Smoot v. Checketts

Decision Date14 June 1912
Docket Number2230
Citation125 P. 412,41 Utah 211
CourtUtah Supreme Court
PartiesSMOOT v. CHECKETTS et al

APPEAL from District Court, Second District; Hon. J. A. Howell Judge.

Action by William S. Smoot against Joseph Checketts and another doing business under the name of Checketts & Bradeson, and others.

Judgment for plaintiff. Defendants appeal.

AFFIRMED.

A. G Horn for appellants.

Agee & McCracken, J. N. Kimball and R. S. Farnsworth for respondent.

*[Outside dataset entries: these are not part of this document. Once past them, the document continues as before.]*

Simulation summary

AlN in the NaCl (B1) structure containing 50% indium on the metal sites, fully relaxed, single Al24In24N48 SQS
functional: r2SCAN+rVV10
remark: this method missed its lab check
energy relative to the wurtzite phase: 521.4 meV per formula unit

titanium nitride (TiN) (space group Fm-3m), V_N–Cl complex, Cl coordinated by 6 Ti and 12 N
functional: RPBE on rescaled r2SCAN geometries
remark: not checked against measurements; the small cell strains the interstitial, raising its energy
ZPE-uncorrected E_bind(Cl_i–vacancy) with attraction taken as positive: 6.25 eV
Eb(Cl–vacancy) for interstitial Cl (positive = bound, incl. r²SCAN ZPE): 6.25 eV

CH4 adsorbed on a free monolayer of MoS2, with one top S in 16 missing, coverage 0.72 per nm², intact
functional: rev-vdW-DF2//r2SCAN+rVV10
remark: not checked against measurements
adsorption energy, defined as E(adsorbate/surface) − E(surface) − E(free adsorbate): -0.16 eV

wurtzite AlN (space group P63mc), vacancy of Al next to interstitial H, charge -1, spin 1/2, about Cs symmetry, nucleus: Al with 4 N at 1.87 to 1.90 Å, 1.87 Å from the atom with the most spin
functional: DD-PBE0 on HSE06 geometries
remark: the isotropic part lacks core polarization
a_iso(²⁷Al): -27.7 MHz
²⁷Al anisotropic hyperfine constant b (A∥ = a + 2b): 1.17 MHz

amorphous SiO2 surface with a coverage of 4.1 OH/nm², etch step (*O)3SiF + COF2(g) → (*O)2SiF2 + *OCOF (COF2 breaking the Si-O back bond), cleavage of the 1.63 Å bond of the Si initially coordinated by F at 1.58 Å and O at 1.60, 1.61 and 1.63 Å, cell area 1.45 nm²
functional: HSE06-D3(BJ)//r2SCAN+rVV10 with a ωB97M-V cluster correction
remark: r2SCAN+rVV10 missed its lab check on barriers; one patch of a glass that a learned potential made; one site of one small amorphous model; the reference surface relaxed to a lower form; the surface is metastable, as it has a lower form
activation energy from the adsorbed state: 2.04 eV
TS energy relative to isolated reactants: 1.62 eV
ΔE‡_rev: 3.29 eV
overall barrier height (largest energy of any state relative to any preceding state): 2.04 eV

HfO2 (Pca2₁), monodomain (111) film at a biaxial strain of -2%, Voigt axes set with 1 on the long axis and 3 on the polarization vector counted from the fluorite structure
functional: GGA-PBEsol
remark: not checked against measurements
C11: 443 GPa
C22: 416 GPa
C33: 394 GPa
C23: 143 GPa
C13: 143 GPa
C12: 185 GPa

isolated neutral Ne–Sr atom pair, energy: CM frame, scattering: classical, potential: repulsive part, state: lowest found
functional: scalar-relativistic MP2
remark: not checked against measurements
transport cross section at 100 eV: 3.16 Å²
transport cross section at 300 eV: 1.79 Å²
transport cross section at 1000 eV: 0.885 Å²
transport cross section at 3000 eV: 0.397 Å²

am-InGaZnO4, O atom (neighbours Ga at 1.96 Å (which has 5 O), Zn at 1.97 Å (4 O), In at 2.11 Å (6 O), In at 2.23 Å (6 O)), defect-free quenched configuration #2, spectral broadening 1 eV, measured ZnO peak used as the energy calibration standard
functional: r2SCAN with half a core hole
remark: such values missed their lab check; a learned potential made the glass
oxygen K-edge XAS onset (0.25 Mb cross-section threshold): 532.26 eV
E_centroid (O K-edge XAS, 528–548 eV): 538.89 eV
energy of the 1st of 3 peaks in the oxygen K-edge X-ray absorption spectrum: 534.5 eV
absorption peak position E_peak at the O K edge (peak 2 of 3): 539.1 eV
O K-edge absorption peak energy (3rd of 3 peaks): 541.2 eV

the reaction Ta(N(CH3)2)2* → Ta(CH3NCH2)(N(CH3)2)* + H* on Al-terminated Al3Ta(110)
functional: r2SCAN+rVV10//rev-vdW-DF2
remark: this method puts whole depositions too far uphill
reaction energy for separately adsorbed reactants and products: -0.01 eV

CCCCC* on Rh(211)
functional: r2SCAN+rVV10//rev-vdW-DF2
remark: the same calculation in rev-vdW-DF2 missed its lab check; the slab's lower magnetic state isn't used
formation energy referenced to gas-phase CH4 and H2: 8.03 eV

isolated neutral In–Sn atom pair, energy: CM frame, scattering: classical, potential: repulsive part, state: lowest found
functional: scalar-relativistic PBE0
remark: not checked against measurements
transport cross section at 100 eV: 5.44 Å²
transport cross section at 300 eV: 3.58 Å²
transport cross section at 1000 eV: 2.02 Å²
transport cross section at 3000 eV: 1.10 Å²

amorphous Al2SiO5, reaction Si-O + NH3 → Si-NH2 + H-O of one molecule with one Si-O bond, at one 1.57 Å bond picked for a low transition state, with the attacked Si bonded to 4 O, and the leaving O to 1 Si and 1 Al at an angle of 147° to the bond
functional: PBE0-D3(BJ) on r2SCAN+rVV10 geometries
remark: barely checked against measurements; a learned potential made the glass; other bonds change too; probably about 0.2 eV too low, to judge by coupled cluster on molecules; the search is unsure in glasses with a metal; the attacked bond doesn't fully break
ETS (vs. free gas + empty glass): 0.67 eV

FRICK, C. J. McCARTY, J., concurs. STRAUP, J., dissenting.

OPINION

FRICK, C. J.

The respondent, William S. Smoot, for himself and as the assignee of other lien claimants, commenced this action to foreclose certain mechanics' liens. Ray A. Ross filed a cross-complaint, but, for the purposes of this opinion, he will be treated the same as though he were an assignee of the respondent Smoot. The district court found the issues in favor of the lien claimants and ordered that the premises against which the liens were claimed be sold.

The controlling facts, stated as briefly as possible, are: That Checketts & Bradeson, as copartners, and hereafter called contractors, in April, 1908, entered into a contract with the Inter-Mountain Fair Association, a corporation, hereafter styled association, whereby said contractors agreed to furnish the labor and material to construct and complete certain buildings, and also to remove and repair certain other buildings and structures for said association, for the agreed price of $ 2,839, payable on and before the completion of the buildings and structures aforesaid. Said contractors became financially embarrassed, and some time in the latter part of July, 1908, before completing the buildings and structures aforesaid, abandoned their contract. Prior to said abandonment, said contractors had, however, contracted debts and obligations for material used in and for labor performed upon said buildings and structures. The controversy in this case is limited to the claims for labor performed as aforesaid.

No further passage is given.